From 6 April 2022 the Divorce, Dissolution and Separation Act 2020 will come into force – introducing the so called ‘no fault divorce’ in England and Wales. The new law will apply to Civil Partnerships as well as to marriages. However, to simplify this piece, I will refer to no fault in the context of a divorce throughout.
Currently, people in the UK who want to divorce must show that their marriage has irretrievably broken down and can do so by relying on one of the following facts in support:
- Unreasonable behaviour
- Two years separation with consent
- Five years separation
For people who do not wish to wait for a period of separation of at least two years, their only alternative option is to blame their spouse for the breakdown of the marriage by relying on their spouse’s desertion (albeit very rarely used nowadays), adultery or unreasonable behaviour. These are known as ‘fault’ or ‘instant’ petitions. The most common fact in support for divorces in England and Wales is ‘unreasonable behaviour’. However, this causes a number of issues, not least because the blame-based system leads to animosity between the parties which is often detrimental when negotiating financial settlements or child arrangements. Some Petitioners would also have to exaggerate the behaviour of their spouses to meet the threshold for unreasonable behaviour, which can lead to delays in the divorce suit due to the other party not accepting blame.
The ‘no fault’ divorce is therefore very welcomed by practitioners and the public alike to reform a divorce system which has long been criticised for being outdated, unsatisfactory and unnecessarily adversarial. However, the new legislation is not free from criticisms.
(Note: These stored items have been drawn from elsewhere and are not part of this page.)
Estimates, from a fitted model

# ML-estimated enthalpy of formation [eV/atom]; ML-estimated highest phonon frequency ω_max [THz]
GaH12Br3O6 is -1.1 99.1
YFe is -0.05 6.50
YAl9Cu3 is -0.29 10.8
INdS is -2.1 8.23
PrI3O12 (P6_3/m, hexagonal) is -0.8 27.1
CaPH3O5 is -2.2 85.7
I4Se is 0.03 6.61
InOsBr is -0.26 7.66
KCr(SeO4)2 is -1.4 27.9
La0.85Y0.15CoO2.982 is -2.6 20.4
H3BN2 is -0.50 113
As0.1P0.9 is -0.04 14.7
Cu3W is 0.19 8.02
LaS3 is -1.7 13.8
Na3Sb3Bi is -0.31 5.90
Yb5Co3Ge7 is -0.66 8.06
Cs2RbLaBr6 is -2.2 5.25
dinickel germanide (Ni2Ge) is -0.31 8.63
Co2O3 is -1.3 20.2
CoBr3 is -0.59 8.26
Nb7Pt is -0.22 7.97
Lu2I4O17 is -1.0 26.3
Cr8Ga41 is -0.08 9.01
CeIn4 is -0.42 4.74
La5O4(TeO3)2Cl3 is -2.9 20.7
Cs2ReBr6 (Fm-3m) is -1.3 6.99
InN2 is 0.32 32.5
ZnN2 is 0.12 50.5
TbAuGa is -0.8 5.97
Ag3YF6 is -2.4 14.3
FeClS is -0.8 13.6
CsInBr4 is -1.4 6.80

ML-r²SCAN+rVV10 gives P-3m1 La2O2Se(0001) on P42/mnm HfO2(110) an interface dipole potential of -1.4 eV. ML-r²SCAN+rVV10 predicts that rock-salt erbium arsenide (100) on a cubic lutetium oxide (110) substrate has an interface dipole potential of 1.7 eV. ML-r²SCAN+rVV10 gives tetragonal titanium aluminide (001) on a silicon carbide (110) [F4̄3m] substrate an interface dipole potential of -0.3 eV. ML-r²SCAN+rVV10 predicts that Fm-3m GdSb(100) on R-3m RbDyO2(0001) has an interface dipole potential of 2.5 eV. ML-r²SCAN+rVV10 predicts that trigonal barium zincate (011̄2) on a cubic bismuth orthosilicate (100) substrate has an interface dipole potential of -1.2 eV. ML-r²SCAN+rVV10 predicts that I4/mcm Fe2B(101) on Cmc21 BaZnF4(010) has an interface dipole potential of 0.8 eV. ML-r²SCAN+rVV10 predicts that R-3 MgTiO3(0001) on I-42d CuBSe2(101) has an interface dipole potential of -1.6 eV. ML-r²SCAN+rVV10 predicts that trigonal tin disulfide (0001) on a xenotime terbium phosphate (100) substrate has an interface dipole potential of -0.2 eV. ML-r²SCAN+rVV10 predicts that rock-salt sodium iodide (100) on a cubic cadmium fluoride (111) substrate, lattice match 2 has an interface dipole potential of -0.3 eV. ML-r²SCAN+rVV10 predicts that R-3m NaTmS2(10-14) on Immm RbO(011), fit 2 has an interface dipole potential of 1.1 eV. ML-r²SCAN+rVV10 gives cubic sodium chloride (100) on a chalcopyrite-type CuPN₂(100) substrate, lattice match 3 an interface dipole potential of -0.9 eV. ML-r²SCAN+rVV10 gives hexagonal gallium nitride (112̄0) on a cubic gallium nitride (100) substrate an interface dipole potential of -1.7 eV. ML-r²SCAN+rVV10 predicts that fcc copper(110) on a half-Heusler lithium zinc phosphide (110) substrate has an interface dipole potential of 0.9 eV. ML-r²SCAN+rVV10 gives trigonal GST(0001) on a hexagonal copper scandium oxide (101̄0) substrate an interface dipole potential of 0.1 eV. ML-r²SCAN+rVV10 gives orthorhombic chromium monoboride (010) on a trigonal MgAl₂C₂(0001) substrate an interface dipole potential of 1.1 eV. ML-r²SCAN+rVV10 predicts that C15 ScNi₂(100) on a cubic silver oxide (100) substrate has an interface dipole potential of -0.9 eV.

ML-r²SCAN with HSE06 band edges predicts that diamond(110) contacted by RhPb (remark: this method failed a lab check) has an electron barrier of 4.09 eV.
ML-DD-RSH-CAM predicts that an O-site vacancy (V_O) in NiGa2O4 (nickel gallium oxide) (P2_1/m) (remark: further charges may be stable) has a transition level above valence band (+1/0) of 3.46 eV.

Y$_3$Zr$_3$CoSb$_2$ [P-62m] | ML-DFT-r2SCAN | plasma frequency 2.4 eV
Cr$_2$ZnAl [P4/mmm] | ML-DFT-r2SCAN | plasma frequency 3.1 eV
NbCrMnAl [F-43m] | ML-DFT-r2SCAN | plasma frequency 0.6 eV
Mg$_2$RhAl$_6$ [P-3m1] | ML-DFT-r2SCAN | plasma frequency 5.0 eV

* cubic C(100)/tetragonal CuInSe2(101): ML-r2SCAN+rVV10 with HSE06 band edges valence band offset (C relative to CuInSe2) -0.70 eV
* F-43m ZnSe(110) on I-42d CuInS2(101): ML-r2SCAN+rVV10 with HSE06 band edges valence band offset (ZnSe relative to CuInS2) -0.45 eV
* R-3m MgB9N(10-11) on Cm ScAl3N4(010) [wurtzite (11-20)]: ML-r2SCAN+rVV10 with HSE06 band edges valence band offset (MgB9N relative to ScAl3N4) 1.85 eV
* rhombohedral MgAl2Se4(0001)/orthorhombic GeS(100): ML-r2SCAN+rVV10 with HSE06 band edges valence band offset (MgAl2Se4 relative to GeS) -0.32 eV
* α-BiNbO4(010)/zinc-blende ZnTe(110): ML-r2SCAN+rVV10 with HSE06 band edges valence band offset (BiNbO4 relative to ZnTe) -2.04 eV
* Fm-3m NaCl(100) on C2/c PrNbO4(110), fit 2: ML-r2SCAN+rVV10 with HSE06 band edges (remark: 4f levels left out) valence band offset (NaCl relative to PrNbO4) -0.84 eV
* Pnnm RuP2(010) on P21/c Ba2TiO4(001), fit 2: ML-r2SCAN+rVV10 with HSE06 band edges valence band offset (RuP2 relative to Ba2TiO4) 1.16 eV
* rhombohedral KLaTe2(10-14)/orthorhombic Ta3N5(001): ML-r2SCAN+rVV10 with HSE06 band edges valence band offset (KLaTe2 relative to Ta3N5) 0.81 eV
* TiO2(110) [P4_2/mnm]/tetragonal Bi2OS2(001): ML-r2SCAN+rVV10 with HSE06 band edges valence band offset (TiO2 relative to Bi2OS2) -2.34 eV
* P-4m2 Ga2AsP(112) [zincblende (110)] on Pm-3m BaSnO3(100): ML-r2SCAN+rVV10 with HSE06 band edges valence band offset (Ga2AsP relative to BaSnO3) 2.29 eV
* tetragonal Cu2CdSiTe4(001)/fergusonite GdNbO4(22-1): ML-r2SCAN+rVV10 with HSE06 band edges (remark: 4f levels left out) valence band offset (Cu2CdSiTe4 relative to GdNbO4) 3.51 eV
* P-6m2 InSe(0001) on Pn-3m SiC2N4(110): ML-r2SCAN+rVV10 with HSE06 band edges valence band offset (InSe relative to SiC2N4) 1.86 eV
* P41212 SiO2(001) on Pm-3m SrZrO3(100): ML-r2SCAN+rVV10 with HSE06 band edges valence band offset (SiO2 relative to SrZrO3) -1.93 eV
* tetragonal ZrO2(101)/hexagonal InGaO3(10-10): ML-r2SCAN+rVV10 with HSE06 band edges valence band offset (ZrO2 relative to InGaO3) -0.55 eV
* tetragonal Ba3SiO5(110)/anti-Ruddlesden-Popper Ca4P2O(001): ML-r2SCAN+rVV10 with HSE06 band edges valence band offset (Ba3SiO5 relative to Ca4P2O) -2.31 eV
* benitoite-type BaTiSi3O9(0001)/hexagonal YCuO2(11-20): ML-r2SCAN+rVV10 with HSE06 band edges valence band offset (BaTiSi3O9 relative to YCuO2) -2.01 eV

1. NaTbGaHgBr7 [Cmce]: ML-r2SCAN+rVV10 electron band mass 1.4 m_e
2. Ag3NbO4 [C2/c]: ML-r2SCAN electron band mass 0.9 m_e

Estimates, from a fitted model

For each compound: ML-estimated band gap [electron volts]; ML-estimated heat of formation [eV/atom]
Tl2.4H6C0.6O is 2.85, -0.18
Pt₀.₂₅Zr₀.₇₅S₂ is 1.43, -1.43
Bi₂Se₂.₈₈O₀.₁₂ is 0.41, -0.31
BaAlFe₃B₂O₁₀ is 2.12, -2.49
RuSbS is 0.95, -0.47
Sr₀.₄Pb₀.₆O is 2.87, -1.91
SbAsO₂.₄S₀.₆ is 3.14, -1.18
GdZnGa5O10 is 4.58, -2.47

YNiBi(110) on BP(110)
functional: ML-r²SCAN+rVV10 with HSE06 band edges
valence offset (film less substrate): 0.7 eV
ML estimates for known or invented materials (not calculations)

Calculations on Co3PtGa4 (R3) with ML-HSE yield an estimated bandgap of 0.00 eV.
With ML-HSE06 + spin-orbit coupling, we obtain for the InAlP (In fraction 0.6875)–AlSb heterointerface on In0.5625Ga0.4375As(001) (remark: this method failed a lab check) an E_v(In0.6875Al0.3125P) - E_v(AlSb) of -0.95 eV.
With ML-r²SCAN, we obtain for crystalline MoTiN2 on amorphous HfO2 (remark: a learned potential made the glass) a work of adhesion W_ad for rigid separation of 1.99 J m⁻².
Calculations on amorphous Ge61As9Se30 with ML-r2SCAN with HSE06's shift (remark: a learned potential made the glass; this method failed a lab check) yield an estimated E_g (Tauc) of 0.51 eV.
Calculations on ZnBe2N2 (Cmc21) with ML-r²SCAN yield an effective mass of a hole (m*_h) of 1.05 m_0.
Calculations on YInMnO5 (Pbam, no. 55) with ML-r²SCAN yield a bulk elastic modulus of 175 GPa.
With ML-r2SCAN+rVV10, we obtain for an isolated Pd solute atom in Sb (R-3m, no. 166) a heat of solution with respect to the pure elemental solute of 0.13 eV.
With ML-r2SCAN+rVV10 with HSE06 band edges, we obtain for M′-fergusonite-type YTaO4(−111) with a Ca(001) overlayer a φ_Bn of 0.79 eV.
Calculations on CuSn2O3 (P21/m, no. 11) with ML-r2SCAN+rVV10 yield a bulk elastic modulus of 43.1 GPa.
Calculations on Rh(001) on LaScO3(001) (orthorhombic perovskite structure) with ML-r2SCAN+rVV10 with HSE06 band edges yield a φ_Bn of 2.72 eV.
With ML-r2SCAN+rVV10, we obtain for amorphous Ti69Ta17Nb14 oxide (remark: a learned potential made the glass) a density (d) of 4.85 g/cm³.
Calculations on the SrSi–GaP(001) interface with ML-r²SCAN yield a specific interfacial energy of -0.34 J m⁻².
Calculations on a largely disordered SrTi gate on ZrO2 with ML-r²SCAN (remark: a learned potential made the glass) yield a work of adhesion W_ad for rigid separation of 3.99 J m⁻².
With an ML model of a dielectric-dependent hybrid + spin-orbit coupling, we obtain for the β-(Al0.375Ga0.625)2O3–β-Al0.75In0.25GaO3 heterointerface on β-Al1.25In0.5Ga0.25O3(−201) (remark: this method failed a lab check) an E_c(β-Al0.75In0.25GaO3) - E_c(β-Al0.75Ga1.25O3) of -0.02 eV.
Calculations on a gallium interstitial defect (Ga(i)) in Lu3InO6 (R-3, no. 148) with an ML model of the study of a defect (r2SCAN, against HSE06's band edges) (remark: further charges may be stable) yield a defect formation energy at mid-gap under the most favorable growth conditions of 2.56 eV.
Calculations on single-layer HfS2 in contact with Ag(110) with ML-r2SCAN+rVV10 with HSE06 band edges (remark: this method failed a lab check) yield a φ_Bn of 0.23 eV.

# ML estimates for known or invented materials

crystal & space group & functional & average phonon wavenumber [cm^-1] \\
\hline
tetragonal MnF4 & I41md & ML-r2SCAN+U & 347 \\
hexagonal SrRhAs & P-62m & ML-r2SCAN & 133 \\
cubic MnAu3 & Pm-3m & ML-r2SCAN & 101 \\
monoclinic CaFeTi(TaO4)3 & P21/c & ML-r2SCAN+U & 369 \\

What changes does the new law bring into force?
From 6 April 2022, people who want to divorce no longer have to rely on any facts to prove that the marriage has irretrievably broken down.
Under the new system, the irretrievable breakdown of the marriage is alleged when the petition is presented – and not, as per the current law, confirmed when the application for decree nisi is made (after the facts relied upon by the Petitioner have been admitted or proven).
The divorce petition is therefore only a unilateral declaration by one party that the marriage has irretrievably broken down and, at the expiry of the notice period, such declaration will be enforced by way of a conditional order. The Respondent will have no say in the Petitioner’s decision which seems arbitrary and may yield unfair outcomes.
The new law provides that 20 weeks after the petition has been issued, the Petitioner can apply for a conditional order, presuming that the Respondent has been given notice of the petition. 6 weeks after the conditional order has been granted, the Petitioner or both, can apply for the final order. Crucially, the Respondent cannot oppose either orders unless under very narrow statutory provisions.
Essentially, if one party wants to get out of the marriage because they believe it has irretrievably broken down, they will be able to do that quickly and without needing the cooperation of the other.
Another major change brought by the new law is that a divorce petition can be presented by both parties, should they wish to and either party can apply for the final order six weeks after the conditional order is granted. However, it is unclear at this stage (and unlikely) whether both parties can be represented by the same solicitors. This would present enormous difficulties for solicitors if, when acting for both parties, one party decided they no longer wanted to proceed with the divorce, given that the other party can still proceed with the divorce without their spouse’s consent.
What are the potential pitfalls of the new divorce law?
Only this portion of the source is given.